Nobody Really Knows Where They're Supposed To Go.
So. I'm digging quite a grave for myself. I guess it's not THAT bad. Especially since after last night, I think I can get over Ethan now. For real this time. So Ethan is my best friend. And I said a lot of weird things last night. Some of which I meant and some I didn't. I still want to MB with him. That's fun. I think I did get a little emotionally fucked with the on and off dating but it's alright. I'll get over that. It's going to take me a while before I actually feel completely comfortable in a relationship again though. But it's done.
So that grave.... well, Brad wants a relationship. I still haven't talked to him about it. But he hasn't broughten it up either! But I'm pretty sure that right now I don't want to be in a relationship. I just want to be single for a little while. And actually single. Not two weeks single.
Then there's Jeff. I don't like him. I'm pretty sure he doesn't like me.
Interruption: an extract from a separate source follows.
Computed values

We ran r²SCAN+rVV10 on one N2 molecule in compacted amorphous SiO2 (at one cell's limiting aperture, a ring window of 8 Si and 8 O atoms, centered 1.95 Å from the closest atom of the undeformed glass, nearest contact N–O 2.39 Å) (remark: not checked against measurements; the glass is a bond-switching model) and found that its activation energy of permeability (peak of the lowest-barrier path across the glass, gas-phase reference) is 1.27 eV, its overall diffusion barrier along the optimal minimum-energy path (MEP) through the glass, referenced to the lowest-energy site is 1.57 eV and its ZPVE contribution to the permeation energy barrier is 0.06 eV.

He just wants to hook up. I don't know if that's going to happen or not but now I feel a little awkward around him. Just a little though.
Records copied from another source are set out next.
Calculated properties

Rb₂SnCl₄I₂ (space group I4/mmm, tetragonal) was studied in DFT-r2SCAN, where its reflectance at 589 nm equals 11.30 %, its refractive index at 589 nm equals 2.012, its extinction coefficient at 589 nm equals 0.033, its refractive index at 193 nm equals 2.297 and its extinction coefficient at 193 nm equals 1.137.
In experiments on PbTiO3 (P4mm), the refractive index is 2.668 (ceramic, at 633 nm, 300 K, ellipsometry). cubic lead titanium oxide (space group Pm3̄m, cubic) was studied in G0W0+BSE, where its reflectance at 589 nm equals 22.65 % and its refractive index at 589 nm equals 2.816.
Within DFT-r2SCAN, Cd2Hg2Se3Te (space group P3m1) is found to have a reflectance at 589 nm of 25.73 %, a refractive index at 589 nm of 2.942, an extinction coefficient at 589 nm of 0.553, a refractive index at 193 nm of 1.937 and an extinction coefficient at 193 nm of 1.999.
Within DFT-r2SCAN, AgSc₂CSn (space group P4/mmm, tetragonal) is found to have a reflectance at 589 nm of 43.39 %, a refractive index at 589 nm of 2.991, an extinction coefficient at 589 nm of 2.282, a refractive index at 193 nm of 1.405 and an extinction coefficient at 193 nm of 1.773.
Na2Zn2GeSn (space group P-6m2) was studied in DFT-PBEsol, where its reflectance at 589 nm equals 48.27 %, its refractive index at 589 nm equals 3.824, its extinction coefficient at 589 nm equals 2.509, its refractive index at 193 nm equals 0.502 and its extinction coefficient at 193 nm equals 1.841.
V₃Ta₅ (space group P4/mmm, tetragonal) was studied in r2SCAN-L, where its reflectance at 589 nm equals 46.08 %, its refractive index at 589 nm equals 3.160, its extinction coefficient at 589 nm equals 2.477, its refractive index at 193 nm equals 1.209 and its extinction coefficient at 193 nm equals 2.781.
Within DFT-PBEsol, SbTeSe₃ (space group P2₁/m, monoclinic) (at 4.5 GPa) is found to have a reflectance at 589 nm of 62.44 %, a refractive index at 589 nm of 4.407, an extinction coefficient at 589 nm of 4.207, a refractive index at 193 nm of 1.132 and an extinction coefficient at 193 nm of 1.826.
Within DFT-PBEsol, Co₅Cu₄ (space group I4/mmm, tetragonal) is found to have a reflectance at 589 nm of 68.53 %, a refractive index at 589 nm of 2.235, an extinction coefficient at 589 nm of 4.236, a refractive index at 193 nm of 1.139 and an extinction coefficient at 193 nm of 1.885.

I wish James lived here. Not James Ryall obviously. This other James. He lives in Oregon and he's my cousin Chris' best friend. He used to live here but then his parents moved to Oregon. He's going to a junior college there but supposedly this year he's moving down to LA to go to APU with Chris. So our story is very short but god, if he lived here, it could possibly have worked out. So this last Thanksgiving is when I actually got to spend time with him. He comes to all Bunting family parties. So he came to Thanksgiving and we all hung out and I had to leave for a little while but then I came back and Chris, James, Laura, and I went to Jordan's house for dessert like always. We all hung out in Jordan's room and James and I became more comfortable with each other and started being flirty. Then we all decided that it would be fun to wait outside Best Buy all night for the laptop sale. So the four of us (not Jordan) went to Best Buy and hung out ALL night together. It was super cold too so we were all huddled together. (me next to James). So that was that. He went back to Oregon and that was sad.
So he's come home two or three times more since then but I am always busy (or dating someone) when he comes back. I guess he always bothers Laura about me though when he comes home and asks me to hang out. The most recent being a couple of days ago at Laura's birthday party. So it's hard for James to remember all of the Buntings (I don't blame him.) but my mom went up to him and introduced herself and he stared blankly and then when she told him that she was my mom, he perked up instantly and supposedly got a huge smile on his face and looked around and asked where I was. I had JUST left. Goddamn camping. So then my mom told me later and asked what it was all about because she didn't know. So that's that. James. The boy I'm supposed to marry. I've never told anyone that. And this entry became super long. But even though James and I only spent one night together, and nothing happened, I would give a lot to get to know him even more. He's wonderful. HOOK ME UP LAURA! (I don't think she reads this, haha) Ciao.